In light of these works, it is tempting to view all Schneider’s work through this lens. Rheydt lies in brown coal country, not far from Tagebau Garzweiler, a vast open-surface lignite mine. In past few decades, villages have been destroyed as the mine expands, with several thousand citizens shunted elsewhere. Does Haus u r’s eerie sense of abandonment evoke such places? “I wouldn’t say that I’m a political artist,” explains Schneider, “because I have too much respect for real political artists who risk their lives for their fights for democracy or for their freedom. But you could say that in the last few years the social relevance aspect has become more visible. In 2001, no one was really writing about it. And I think if I’d have mentioned Goebbels I wouldn’t have got the Golden Lion.”

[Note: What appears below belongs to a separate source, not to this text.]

DFT results

band alignment in G0W0 (on r2SCAN's bands) predicts that a (001)-oriented surface of SnMoO4F2 (P-1, No. 2) has an IP (G0W0) of 10.86 eV and an electron affinity χ of the lowest-energy surface from G_0W_0 of 5.54 eV. band alignment in G0W0 (on r2SCAN's bands) gives the (0001) surface of LiTlBa2Mg4Cr2O8(PO4)4 (R3) an IP (G0W0) of 10.64 eV and an electron affinity χ of the lowest-energy surface from G_0W_0 of 5.47 eV.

Joseph Goebbels, the Nazi Minister of Propaganda, is a looming spectre in Schneider’s recent practice. While researching for the German Pavilion, Schneider discovered that Nazi minister of propaganda Joseph Goebbels’ childhood home still existed in Rheydt, despite the official line that it had been destroyed in the war. And it sat within spitting distance of Haus u r. “The strange thing,” says Schneider, “is that Haus u r looks the same from the outside. They have the same sitting room, they have the same cupboards, they have the same staircase.” Further research revealed that a picture of the house at the end of the war, with a white flag in front of it, led Goebbels to order a terror squad to attack the city’s mayor. “Because of the house,” Schneider continues, “people died. So the house is not innocent.” Local neo-Nazi groups had also discovered the house’s location, and taken to placing flowers in front of it on Goebbels’ birthdays.
“I wouldn’t say that I’m a political artist, because I have too much respect for real political artists who risk their lives for their fights for democracy”
Schneider came up with several projects based on the house, including an unsuccessful proposal to install a replica around Trafalgar Square’s Fourth Plinth, without revealing its provenance. Then, in 2014, he bought it. He documented its contents—its garden shed included a phrenological instrument and literature—and filmed several videos of himself inside the house. One shows Schneider with a hammer, breaking up the room where Goebbels was born, an exorcism that sees the artist ensconced in thick dust, as if the past threatens to overwhelm the artist.
What Schneider then did to the house might stand as his most extensive remodelling of domestic space yet: he pulverised the house’s internal features completely, so that only the external walls are still standing. The remains were exhibited first in Warsaw and then Berlin, making the house’s hidden historical guilt bracingly visible. “Houses,” says Schneider, “are written like books. And we need to change the original material.” Schneider’s uncanny art asks us to consider the stories, real and imaginary, written into the walls that surround us. As the world slowly re-emerges from weeks of home confinement, his interrogation of these structures seem more apposite than ever.